February 23, 2013
According to the Labor Department, the purchasing power of the federal minimum wage, after adjusting for inflation, has dropped twenty percent (20%) since 1967.
At some level, higher minimum wages may cause job losses, but available data indicate this is unlikely to occur with an increase from $7.25 to $9.00 (about $18,000 per year). The bad news: making ends meet is still difficult; the good: such increased wages are spent locally, and right away. Given the multiplier effect and velocity of money, positive things happen to an economy when it is fed from the bottom up.
Since states are permitted to set minimum wages higher than the federal rate, where state differences are significant they create laboratories at shared borders.
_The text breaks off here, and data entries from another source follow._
Calculations on beta-SnS (-0.8% uniaxial strain along [010]) with TASK yield a calculated minimum direct energy gap of 1.528 eV. In the lab, unstrained SnS (alpha-SnS, orthorhombic Pnma) shows a smallest direct gap of 1.3 eV (single crystal, 300 K, spectroscopic ellipsometry).

Calculations on CsAlS2 in Immm, orthorhombic (at 8 GPa) with MACE-MPA-0 (machine-learned potential) yield a volume per atom of 24.2 Å^3/atom.

With MS-PBEl, we obtain for PbCl2F in I4/mmm a formation enthalpy of -1.11 eV atom⁻¹.

With AM05, we obtain for AuAg4In in Cmmm, orthorhombic (remark: doubtful: it includes the strain energy of another functional's geometry) a formation enthalpy of -0.08 eV atom⁻¹.

With r2SCAN, we obtain for antifluorite Mg2Ge an a of 6.354 Å, a crystal density of 3.139 g cm⁻³, a nearest-neighbor distance averaged over all atoms of 2.752 Å and a smallest separation between any magnesium atom and another atom of 2.752 Å. As measured, it has a = 6.38 Å (antifluorite, 298 K) and a density of 3.09 g/cm³ (298 K).

Calculations on Hf5ZrO3 in R3, rhombohedral with r2SCAN yield a formation enthalpy of -1.87 eV atom⁻¹.

Calculations on Ga4TiO8 in C2/m with r2SCAN yield a volume per atom of 11.2 Å^3/atom.

Calculations on Ni2CoGaO6 in R3 (+2% biaxial strain in the (0001) plane) with r2SCAN yield a relative change in the (0001) interplanar spacing of -1.793 %.

With PBEsol, we obtain for Fe6PtPdAg2 in P4mm, tetragonal (on the lattice of Fe6PtPdNi2) a nearest-neighbor distance averaged over all atoms of 2.503 Å and a mean distance between the silver site and the 12 closest atoms of 2.631 Å.

With PBEsol, we obtain for CuIn2SbSe2 in I-4m2, tetragonal a shear modulus (VRH average) of 19.69 GPa, an aggregate Young's modulus Y (VRH) of 52.64 GPa, an elastic tensor component C11 of 89.16 GPa, an elastic tensor component C12 of 30.63 GPa, an elastic tensor component C13 of 45.34 GPa and an elastic tensor component C33 of 64.74 GPa.

Calculations on Mo2Ir3Zn in P4/mmm, tetragonal with MACE-MPA-0 (machine-learned potential) yield a volume per atom of 14.7 Å^3/atom.

With PBEsol+SOC, we obtain for MnNi10 in C2/m, monoclinic a D(E) averaged from about 0.4 eV below to about 0.4 eV above E_F of 1.446 states/eV per atom, a largest local spin magnetic moment μ_spin of 3.024 μ_B and a largest orbital moment magnitude on any atom of 0.048 μ_B.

We ran DFT-LDA on a rutile cell of 8 TiO2 formula units with 2 Ti replaced with Al and 1 O atom removed (lowest-energy configuration found, (101) film epitaxially strained to IrO2, space group P1, ideal rutile axes, single domain at 0 K and constant strain) (remark: the same calculation in r2SCAN+rVV10 missed its lab check; undoped rutile TiO2 comes out much too soft) and found that its mean static permittivity is 44.5, its static permittivity normal to the film is 60.2, its static permittivity along a is 33.0, its static permittivity along b is 31.0 and its static permittivity along c is 69.5.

{"compound": "Li2MgPdO4", "space_group": "P2/m, #10", "method": "DFT-r2SCAN", "computed minimum direct band gap [eV]": 1.35}
{"compound": "MnPaBr6", "space_group": "R-3, #148", "method": "DFT-HSE06", "computed minimum direct band gap [eV]": 3.16}
{"compound": "CaFe2O(BO3)2", "space_group": "R32, #155", "method": "DFT-HSE06", "computed minimum direct band gap [eV]": 4.50}
{"compound": "huntite-type YAl3(BO3)4", "method": "DFT-HSE06", "computed minimum direct band gap [eV]": 7.42, "computed fundamental gap including spin–orbit effects [eV]": 7.36, "expt.": "optical gap = 7.5 eV (ultraviolet transmission cutoff), optical gap = 7.29 eV (vacuum-ultraviolet transmission cutoff)"}
{"compound": "Ra2PbHfO6", "space_group": "Fm-3m, #225", "method": "DFT-r2SCAN", "computed minimum direct band gap [eV]": 2.50, "computed fundamental gap including spin–orbit effects [eV]": 2.51}
{"compound": "BaTe3", "space_group": "P-42_1m, #113", "method": "GW (G₀W₀@r2SCAN)", "computed minimum direct band gap [eV]": 1.74, "QP renormalization factor Z_VBM": 0.76, "Z_CBM": 0.77, "computed fundamental gap including spin–orbit effects [eV]": 1.56, "computed smallest direct gap including spin–orbit coupling (SOC) [eV]": 1.56}
{"compound": "Ca5(PO4)3F", "space_group": "P6_3/m, #176", "method": "DFT-HSE06", "computed minimum direct band gap [eV]": 7.53, "computed fundamental gap including spin–orbit effects [eV]": 7.48}
{"compound": "C6H2Cl3OTl", "space_group": "C2/c, #15", "method": "DFT-HSE06", "computed minimum direct band gap [eV]": 3.40, "computed fundamental gap including spin–orbit effects [eV]": 3.16, "computed smallest direct gap including spin–orbit coupling (SOC) [eV]": 3.20}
[GGA-PBEsol] TaRe (P4/nmm): formation energy = -0.1 eV per atom
[LAK] HfTi2N3 (I4/mmm) (remark: doubtful: it includes the strain energy of another functional's geometry): formation energy = -1.8 eV per atom
[GGA-PBEsol] gray antimony (Sb), ε_biax = -1.5% in the (10-10) plane: volume = 29 Å³ per atom; vs measured: unstrained Sb (R-3m): volume = 29.99 Å³/atom (78 K, diffraction)
[LDA] LuCo3B2 (P6/mmm): volume = 10 Å³ per atom; vs measured: volume = 10.77 Å³/atom (diffraction)
[GGA-PBEsol] Sr3Al2Si2 (Immm), lattice fixed to that of Ba3Al2Si2: density of states within about 0.2 eV of the Fermi level = 0.311 states/eV per atom
[GGA-PBE] Nb (Im-3m): volume = 18 Å³ per atom; vs measured: volume = 17.98 Å³/atom (diffraction)
[GGA-PBEsol] Pt7Sb (Fm-3m): volume = 16 Å³ per atom
[HSE03] sphalerite ZnSe: theoretical band gap = 2.3 eV; vs measured: band gap = 2.8 eV (0 K)
[r²SCAN] RuNi (P4/mmm): phonon-limited resistivity at 300 K = 11 μΩ cm
[GGA-PBEsol] Hf2ZrTiN4 (I-4m2): density of states within about 0.2 eV of the Fermi level = 0.349 states/eV per atom, shear modulus (Hill average) = 170.4 GPa, Young's modulus (Hill average) = 424.6 GPa, elastic constant C11 = 609.4 GPa, elastic constant C12 = 114.8 GPa, elastic constant C13 = 114.1 GPa
[GGA-PBEsol] YAlN2 (P3m1): hole mass (harmonic mean over directions) = 1.877 m_e, shear modulus (Hill average) = 42.83 GPa, Young's modulus (Hill average) = 116.5 GPa, elastic constant C11 = 201.1 GPa, elastic constant C12 = 92.31 GPa
[PBE0] rock-salt LiF, at 5 GPa: theoretical band gap = 12.9 eV; vs measured: LiF (Fm-3m) at ambient pressure: band gap = 13.6 eV (direct, at zone centre)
Simulation summary

| Crystal | Space group | Case | Functional | Remark | Maximum zone-center phonon frequency (no LO-TO splitting) [cm-1] |
|---|---|---|---|---|---|
| Ta2MoO8 | Cmm2 | - | r2SCAN | without LO-TO splitting | 969 |
| L10 manganese aluminum | - | -2.4% biaxial strain parallel to (110) | rev-vdW-DF2 | without LO-TO splitting | 358 |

triclinic Al4Tl8Si2Te3Se11 (space group #1) by r²SCAN+rVV10 → rigidity modulus 7 GPa, E-modulus 18 GPa
monoclinic Hg2BaS3 (space group #5) by r²SCAN+rVV10 → rigidity modulus 13 GPa, E-modulus 31 GPa
Tm6Ta5C11 (space group R-3m) by r2SCAN → rigidity modulus 165 GPa, E-modulus 396 GPa
triclinic Cu2Te2Se (space group #2) by r2SCAN → rigidity modulus 17 GPa, E-modulus 44 GPa
tetragonal Hf2Al2Ca3SiO12 (space group #98) by r2SCAN → rigidity modulus 80 GPa, E-modulus 202 GPa
Fe9O10 (space group P-1) by r²SCAN+U → rigidity modulus 51 GPa, E-modulus 134 GPa
Cr2Ti2N5 (space group C2/m) by r2SCAN → rigidity modulus 151 GPa, E-modulus 367 GPa
monoclinic Re5In3Tl2O20 (space group #15) by r2SCAN → rigidity modulus 6 GPa, E-modulus 17 GPa
YZrNi2 (space group Amm2) by r2SCAN → rigidity modulus 28 GPa, E-modulus 76 GPa
orthorhombic TcCuO4 (space group #63) by r2SCAN → rigidity modulus 21 GPa, E-modulus 54 GPa
smithsonite (ZnCO3) (space group #167) by r2SCAN → rigidity modulus 58 GPa, E-modulus 152 GPa
orthorhombic SnInI3 (space group #62) by r²SCAN+rVV10 → rigidity modulus 6 GPa, E-modulus 16 GPa
orthorhombic MnAc3Si5 (space group #43) by r2SCAN → rigidity modulus 42 GPa, E-modulus 105 GPa
triclinic Hg9Se (space group #2) by r²SCAN+rVV10 → rigidity modulus 5 GPa, E-modulus 14 GPa
tetragonal CrNbC (space group #129) by r2SCAN → rigidity modulus 154 GPa, E-modulus 359 GPa
Ni4Al3Ge (space group Im-3m) by LDA → rigidity modulus 71 GPa, E-modulus 190 GPa
hexagonal RhAlO3 (space group #194) by r2SCAN → rigidity modulus 123 GPa, E-modulus 317 GPa
witherite (BaCO3) (space group #62) by r2SCAN → rigidity modulus 23 GPa, E-modulus 61 GPa
trigonal Cu6NiCo8 (space group #156) by r2SCAN → rigidity modulus 81 GPa, E-modulus 213 GPa
hexagonal MnCsSe2 (space group #180) by r²SCAN+rVV10 → rigidity modulus 9 GPa, E-modulus 22 GPa
rhombohedral W7Ba9O27 (space group #166) by r2SCAN → rigidity modulus 70 GPa, E-modulus 179 GPa
orthorhombic ZnPdLa (space group #62) by r2SCAN → rigidity modulus 14 GPa, E-modulus 41 GPa
HfFe8Si4 (space group Immm) by r2SCAN → rigidity modulus 90 GPa, E-modulus 230 GPa
orthorhombic VCuK2Se4 (space group #70) by r2SCAN → rigidity modulus 8 GPa, E-modulus 21 GPa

Calculated properties

Task: estimate the r2SCAN meta-GGA result for the (100) face of orthorhombic Pb<sub>2</sub>PtO<sub>6</sub> in Pnnm, no. 58.
Answer: surface energy 0.8 J/m²

Q: What does r2SCAN meta-GGA give for the (10-11) face of trigonal CaAg<sub>2</sub>Te<sub>2</sub> in P-3m1, no. 164?
A: The surface energy is 0.2 J/m².

Task: estimate the r2SCAN meta-GGA result for the (111) surface of CuCd2InS4 in I-42m (remark: may be polar).
Answer: surface energy 0.7 J/m²

Task: estimate the r2SCAN meta-GGA result for the (211) face of cubic TiCu<sub>5</sub> in F-43m, no. 216.
Answer: surface energy 1.8 J/m²

Q: What does r2SCAN meta-GGA give for the (11-2) surface of NaFe2Mo2O8(OH)·H2O in Cm?
A: The surface energy is 0.5 J/m².

Task: estimate the r²SCAN+rVV10 result for the (012) surface of Li2Pd3Au7 in Fmmm.
Answer: surface energy 1.4 J/m²

Q: What does r2SCAN meta-GGA give for the (111) face of Cr3Si-type Mo<sub>3</sub>Os?
A: The surface energy is 3.2 J/m².

Q: What does r2SCAN meta-GGA give for the (211) face of tetragonal NaLi<sub>2</sub>Ag<sub>2</sub> in P4/mmm, no. 123?
A: The surface energy is 0.5 J/m².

Calculated properties

r2SCAN meta-GGA predicts that triclinic NiSb4Sr3Zn2 [P-1, No. 2] has an E_hull (compound itself excluded from the hull) of 53 meV atom⁻¹, a cohesive energy of 3.09 eV atom⁻¹ and an electronic density of states at the Fermi level N(E_F) of 0.18 per eV per atom. r2SCAN meta-GGA gives monoclinic HfMo2O5 [C2/c, No. 15] (remark: the magnetic order is undecided) a largest local moment of 0.74 μ_B.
Calculated properties

Within PET-MAD-S 1.6 (machine-learned potential), 15R-ZnS (R3m) is found to have a volume per atom of 19.6 Å^3/atom. Experiment gives it a volume of 19.85 Å³/atom (15-layer polytype, diffraction).

tetragonal PSN (#123) was studied in LDA (remark: doubtful: it includes the strain energy of another functional's geometry), where its formation energy equals -2.59 eV atom⁻¹.

trigonal FePtNi2 (#156) was studied in r²SCAN, where its total magnetic moment per atom equals 1.20 μB per atom.

Within LDA, hexagonal gallium monotelluride (#194) is found to have a minimum optical phonon frequency ω_min at the Γ point (imaginary modes negative) of 19.97 cm^-1.

Within r²SCAN, tetragonal ordered Ga0.8Al0.2N (#119) is found to have a calculated min. direct gap of 2.584 eV. Experimentally, Ga0.8Al0.2N (alloy, wurtzite, P63mc) has a band gap of 3.88 eV (film, 295 K, optical transmission).

Ta2O5 (Cmmm) (+2.4% uniaxial strain along [010]) was studied in PW91, where its energy relative to the unstrained structure equals 5.868 meV/atom and its stress along the uniaxial loading direction (positive for tension) equals 5.690 GPa.

Within PBEsol, cubic Mg4TiSnO8 (#216) (remark: without LO-TO splitting) is found to have a highest-frequency Γ mode without LO–TO splitting of 736 cm^-1.

Within PBE, cubic ordered Sn0.75Si0.25C (#215) ((001)-plane biaxial strain: +2.4%) is found to have a volume per atom of 15.1 Å^3/atom.

AuSbSSe (R3m) was studied in r2SCAN+D4, where its calculated bandgap energy equals 0.00 eV.

Within PBEsol, CuAu-type copper indium selenide (at a pressure of 1.5 GPa) is found to have a unit cell dimension a of 4.072 angstrom, a c of 5.696 angstrom, a theoretical density of 5.914 g cm⁻³, a mean nearest-neighbour (NN) spacing of 2.434 angstrom, a shortest bond length from In to its first coordination sphere of 2.600 angstrom and a maximum distance from In to its first-shell neighbors of 2.600 angstrom. Experiment gives CuInSe2 (chalcopyrite, I-42d) at ambient pressure a density of 5.77 g/cm³.

Within PBE, tetragonal Ca2ScTaO6 (#123) is found to have a volume per atom of 13.1 Å^3/atom.

Within PBEsol, trigonal PbGe7 (#156) is found to have a bulk elastic modulus of 58 GPa.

Task: estimate the DFT (PBEsol) result for Ag2SnAsSe2S2 (P1, triclinic) (2/2 SL).
Answer: formation energy per atom -0.18 eV per atom

Q: What does PET-MAD-S 1.6 (machine-learned potential) give for Rh2AlGa (R-3m) (2 + 2 superlattice)?
A: The formation energy per atom is -0.95 eV per atom.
With MACE-MPA-0 (machine-learned potential), we obtain for tetragonal Hf2 Li1 O6 Y1 [P4/mmm] a C$_{44}$ of 41.52 GPa, a polycrystalline Poisson's ratio ν (Hill average) of 0.323, a polycrystalline longitudinal sound velocity of 6.157 km/s, a polycrystalline shear wave velocity of 3.147 km/s and an elastic Debye temperature θ$_{D}$ of 441.4 K.
Calculations on PbSi2C2Sn [P3m1] with SevenNet-l3i5 (machine-learned potential) yield a C$_{44}$ of 3.20 GPa.
Calculations on HgCd2STe2 [P3m1] with PET-OMat-S (machine-learned potential) yield a C$_{44}$ of 12.71 GPa, a polycrystalline Poisson's ratio ν (Hill average) of 0.335, a polycrystalline longitudinal sound velocity of 3.075 km/s, a polycrystalline shear wave velocity of 1.533 km/s and an elastic Debye temperature θ$_{D}$ of 159.7 K.
Calculations on rhombohedral Al1 Cu2 In1 O4 [R-3m] with MACE-MPA-0 (machine-learned potential) yield a C$_{44}$ of 25.37 GPa, a polycrystalline Poisson's ratio ν (Hill average) of 0.348, a polycrystalline longitudinal sound velocity of 5.791 km/s, a polycrystalline shear wave velocity of 2.797 km/s and an elastic Debye temperature θ$_{D}$ of 405.7 K.
Calculations on rhombohedral Al2 Ga1 N5 Sc2 [R3m] with PET-OMAD-S (machine-learned potential) yield a C$_{44}$ of 43.75 GPa, a polycrystalline Poisson's ratio ν (Hill average) of 0.322, a polycrystalline longitudinal sound velocity of 8.101 km/s, a polycrystalline shear wave velocity of 4.153 km/s and an elastic Debye temperature θ$_{D}$ of 602.8 K.
With MACE-MPA-0+D3(BJ) (machine-learned potential), we obtain for rhombohedral Ge1 I2 La2 [R-3m] a C$_{44}$ of 8.94 GPa and a polycrystalline Poisson's ratio ν (Hill average) of 0.290.
With SevenNet-l3i5 (machine-learned potential), we obtain for Pb2ZrSnO6 [R3m] a C$_{44}$ of 34.87 GPa.
Calculations on α-tungsten with SCAN yield a C$_{44}$ of 139.4 GPa, a polycrystalline Poisson's ratio ν (Hill average) of 0.302, a polycrystalline longitudinal sound velocity of 5.280 km/s, a polycrystalline shear wave velocity of 2.810 km/s and an elastic Debye temperature θ$_{D}$ of 375.2 K. In experiments on it, the C44 is 151 GPa (bcc, single crystal, 298 K), the Poisson's ratio is 0.28 (wire), the longitudinal speed of sound is 5410 m/s (polycrystal, drawn), the transverse speed of sound is 2.883 km/s (298 K, quasi-isotropic) and the Debye temperature is 310 K (approximate value).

First-principles data

DFT (r2SCAN) gives CsHf6Zr3N12 [P31m] a ΔHf of -1.7 eV per atom. DFT (r2SCAN) predicts that Sc5Ni2Sn [I4/mcm] has a ΔHf of -0.5 eV per atom. DFT (r2SCAN) gives Ta3Nb5GaGe7As8 [Pm] a ΔHf of -0.5 eV per atom. r2SCAN+rVV10 predicts that Ba2O(O2) [C2/m] has a ΔHf of -2.4 eV per atom. DFT (r2SCAN) gives Ti8C7 [P-1] a ΔHf of -1.0 eV per atom. DFT (r2SCAN) gives La3Bi5O12 [C2/m] a ΔHf of -2.2 eV per atom. r2SCAN+rVV10 predicts that WReON3H2 [Pm] has a ΔHf of -0.7 eV per atom. DFT (r2SCAN) predicts that In8Ga7MoF32 [P-1] has a ΔHf of -2.5 eV per atom. DFT (r2SCAN) gives LiMg7Sn3VO16 [P2] a ΔHf of -2.5 eV per atom. DFT (r2SCAN) gives Ag4(SO4)Te [P2_13] a ΔHf of -0.8 eV per atom. DFT (PBEsol) gives CaCdNb2O7 [Ima2] a ΔHf of -2.6 eV per atom. optB86b-vdW gives ordered Cs0.5Li0.5Al2SbTe2 [Imm2] a ΔHf of -0.6 eV per atom.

DFT-PBEsol predicts that Nb3Ru6Co2Ni (Pmm2) (remark: doubtful: it includes the strain energy of another functional's geometry) has a formation energy of -0.15 eV per atom.

PBE+U gives W2NiLi2O8 (No. 2) a formation energy of -2.17 eV per atom.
First-principles data

Formula, Space group, Case, Method, Ru Mössbauer shift δ (w.r.t. Ru metal) [mm/s], Quadrupole coupling eQV_zz at the Ru site [mm/s]
cubic ZrRuIrGa, F4̄3m, ruthenium-99 Mössbauer spectra, DFT-r2SCAN, -0.55, 0.00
Simulation summary

MgCdTe2 (space group R3m), (11-20) surface, 11.4 Å film; HSE06@PBE; VBM depth below vacuum: 5.95 eV
wurtzite InN (space group P63mc), (10-10) surface, 6.1 Å film; PBEsol; VBM depth below vacuum: 5.24 eV
trigonal ZrSSe (space group No. 164), two-dimensional structure, 2L; LDA; VBM depth below vacuum: 5.91 eV
B3 zinc monoxide(110) slab, thickness t = 9.7 Å; PBEsol; VBM depth below vacuum: 6.03 eV [measured: ZnO (P63mc): ionisation energy 7.7 eV (hole-blocking layer, quoted as HOMO level)]
2H-SnS2 (space group P-3m1), sheet, 2 layers; PBE0@PBE; VBM depth below vacuum: 7.66 eV [measured: SnS2 (P-3m1): ionisation energy 6.44 eV (single crystal, 300 K, slight surface contamination, possible band bending, XPS)]
cotunnite (plumbous chloride), (010) facet, thickness t = 4.5 Å; PBEsol; VBM depth below vacuum: 7.16 eV
GaSe, sheet; PBEsol; VBM depth below vacuum: 5.85 eV
rhombohedral InBP2(11-20) slab (space group No. 160), thickness t = 3.6 Å; PBEsol; VBM depth below vacuum: 5.40 eV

In 2007, while Idaho was content with the federal minimum wage of $5.15, the state of Washington had the highest minimum wage in the country at $8.00. Noting this discrepancy, critics of higher minimum wages declared confidently that the economy of Spokane Valley, Washington, would suffer when compared to Post Falls, Idaho, just 8 miles away.
The New York Times examined the two communities on either side of the border and determined it was the economy in Washington that prospered (NYTimes, 2/14/2013). Although prices did rise on the Washington side, the higher wages led to increased spending, which “floated more boats” than the more austere approach in Idaho. Facts are stubborn creatures, and public policy should be based on them.